Pestronk adds: “Like a teenager, AA blames everyone but itself.”
American doesn’t see it that way, of course. A spokesperson says:
“The court’s order confirms that American has adequately pleaded numerous antitrust claims against the defendants, including monopolization and conspiracy claims. We would prefer to resolve our dispute with the defendants amicably, but any such resolutions need to end anticompetitive practices and to account for the harm done to American. We are convinced these claims have substantial merit, and absent settlements, we intend to continue vigorously pursuing our legal rights.”
And, publicly, at least, the defendants are standing firm.
Credence or not
Asked whether the judge’s ruling lent some credence to American’s allegations and serves as an impetus to negotiate, Travelport, for one, was having none of it.

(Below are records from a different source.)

Computed values

crystal; symmetry; system; method; remark; result
quartz (SiO₂); P3₂21; interstitial silicon, charge +3, spin 1/2, about C1 symmetry, nucleus: Si with 4 O at 1.58 to 1.79 Å, part of the defect, 3.64 Å from the atom with the most spin; PBEsol on HSE06 geometries; "this charge is never the stable one; the isotropic part lacks core polarization"; "A_iso(²⁹Si) -11.0 MHz; silicon-29 dipolar hyperfine coupling constant (A∥ − A_iso)/2 -1.27 MHz"
LaCo₂B₂; I4/mmm; r2SCAN structure; r2SCAN + SOC + Boltzmann transport with a constant mean free path; the same calculation in r2SCAN missed its lab check; "apparent charge-carrier density from the modulus of the mean Hall constant at 295 K 2.89 ×10²² cm⁻³; Hall mobility per nanometre of carrier mean free path (T = 295 K) 1.46 cm² V⁻¹ s⁻¹"
one Ar atom on free-standing monolayer 1H-WS2 with two S vacancies, one in each face and as close as they can be; -; -; HSE06-D3(BJ) on r2SCAN+rVV10 geometries; "r2SCAN+rVV10 missed its lab check on the few such cases measured; bonds of the sheet break open; new bonds form within the sheet; an electronic state is unsure; partly strain, at r2SCAN+rVV10's lattice constant"; "ΔE (free gas → permeation TS) 7.39 eV; Ea for membrane permeation (from the physisorbed state) 7.58 eV"
W(110) (clean surface); -; "Al atom (in C4H10AlO; bonded to O and C, and to 2 W of the surface) of reacted AlMe2(OiPr) (split into C4H10AlO (on W) and CH3 (on W)), coverage 0.88 per nm²"; RPBE ΔSCF on r2SCAN+rVV10 geometries; "not checked against measurements; other products may be lower"; core-level Al 2p3/2 binding-energy shift (relative to Al bonded to O and 2 C in gaseous AlMe2(OiPr), after adding the adsorbate-free surface's work function) -2.01 eV
α-Al₂O₃; R3̄c; carbon on the aluminum site paired with interstitial oxygen, charge +2, spin 1/2, about C1 symmetry, nucleus: Al with 6 O at 1.79 to 2.10 Å, 1.93 Å from the atom with the most spin; DD-PBE0 on HSE06 geometries; the isotropic part lacks core polarization; "²⁷Al isotropic hyperfine coupling constant -14.6 MHz; axial hyperfine coupling constant b of ²⁷Al with A∥ = a + 2b 1.03 MHz"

“The ruling assumed all allegations to be true for purposes of a motion to dismiss whih is far from giving credence to the allegations,” says Eric Bock, Travelport’s chief legal officer. “We stand willing to provide AA with a long-term commercial agreement, which is fair to both parties, but this will not be influenced by the meritless antitrust allegations by AA.”
When American Airlines filed its antitrust suit in early 2011, there was lots of grumbling in the travel industry that the airline was grasping at straws, and that the claims had no merit.
Then, when the airline filed for bankruptcy in November 2011, it was assumed by many that direct-connect would be a casualty.
With the latest federal court ruling, it appears that American’s antitrust claims and direct-connective initiative still have some life.